The yield on the 2-year Treasury slid by more than 13 basis points to 4.841%. Meanwhile, the 10-year Treasury yield was down by 9 basis points to 4.577%. Throughout the week, the benchmark Treasury yield has come off recent highs that at times saw it trade above the 5% mark.

Yields and prices move in opposite directions. One basis point equals 0.01%.

Treasurys


Nonfarm payrolls increased by 150,000 in October, while economists polled by Dow Jones expected an increase of 170,000. The unemployment rate rose to 3.9%, slightly higher than the steady 3.8% forecast.

Meanwhile, average hourly earnings increased 0.2% on the month. Hourly earnings, a key measure for the expected direction of inflation, were expected by economists to climb 0.3% month over month.

The data comes after ADP reported earlier this week that private sector payrolls increased by 113,000 in October, which marked an increase from the previous month but was lower than expected.

Investors have been looking for data suggesting an easing of the jobs market.
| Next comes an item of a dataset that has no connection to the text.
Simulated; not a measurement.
{"formula": "K2PtO2", "space_group": "Cmc2_1", "property": "electric field gradients and quadrupole couplings", "method": {"name": "r²SCAN", "program": "dft", "known_error": "In our tests on 74 crystals, 83 quadrupole couplings of various elements lay typically 10% from the measured ones, and within 25% four times in five, though small ones can be far off."}, "notes": ["The gradients are for atoms at rest. Vzz is the tensor's principal value of largest size. A coupling is the size of eQVzz/h, for the isotope's tabulated quadrupole moment Q (Stone, IAEA, INDC(NDS)-0833, 2021). A site's number counts its element's sites in the structure's order.", "Spin–orbit coupling is left out, which can move the gradients at and beside Pt. In our tests it moved some heavy elements' by next to nothing, and Bi's in Bi₂Se₃ by over half.", "The remaining notes are on the crystal's structure and ground state.", "In our tests on compounds of Rh, Ir, Pd, Pt or Au with oxygen or a halogen, the gap in r²SCAN was typically 30 to 50% narrower than HSE06's, which may itself be too wide."], "structure": {"cell": {"a": 3.191, "b": 11.028, "c": 9.519}, "sites": [["K", "4a", 0, 0.1063, 0], ["K", "4a", 0, 0.3501, 0.1777], ["Pt", "4a", 0, 0.3804, 0.8425], ["O", "4a", 0, 0.0255, 0.2599], ["O", "4a", 0, 0.2108, 0.4313]], "relaxed_in": "r²SCAN", "starting_structure": "a calculated one from the Open Quantum Materials Database"}, "values": {"sites": {"K1": {"Vzz_1e21_V_per_m2": 3.48, "asymmetry": 0.63, "Vzz_axis": "along a", "isotope": "39K", "quadrupole_coupling_size_MHz": 5.07, "highest_NQR_line_MHz": 2.7}, "K2": {"Vzz_1e21_V_per_m2": 1.42, "asymmetry": 0.4, "Vzz_axis": "along a", "isotope": "39K", "quadrupole_coupling_size_MHz": 2.07, "highest_NQR_line_MHz": 1.07}, "Pt": {"Vzz_1e21_V_per_m2": null}, "O1": {"Vzz_1e21_V_per_m2": -10.7, "asymmetry": 0.69, "isotope": "17O", "quadrupole_coupling_size_MHz": 6.6, "highest_NQR_line_MHz": 1.84}, "O2": {"Vzz_1e21_V_per_m2": -9.76, "asymmetry": 0.66, "isotope": "17O", "quadrupole_coupling_size_MHz": 6.04, "highest_NQR_line_MHz": 1.69}}}, "ground_state": {"method": "r²SCAN", "program": "dft", "energy_above_hull_meV_per_atom": 0, "magnetic_order": "none"}, "notes_on_the_results": {"notes": ["In 10²¹ V/m², Vzz comes out as −8.99 (asymmetry 0.16) at Pt. That isn't given as a value, since it's what is left of large parts that cancel, on which our codes have disagreed."]}, "run_times": {"this_property": ["r²SCAN single point with electric field gradients (10 atoms, 240 k-points): 30 s on 4 vCPUs (Intel Xeon)."]}}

That's because it can indicate that the Federal Reserve's monetary policy approach of hiking interest rates is having the desired effect.

The Fed left interest rates unchanged after its meeting on Tuesday and Wednesday this week. This was the second consecutive meeting at which the central bank did not hike interest rates, prompting hopes among investors that the Fed could be done with its rate-hiking cycle that began in early 2022.

The option for further rate hikes was, however, left on the table by Fed Chairman Jerome Powell in remarks he gave during a press conference following the meeting.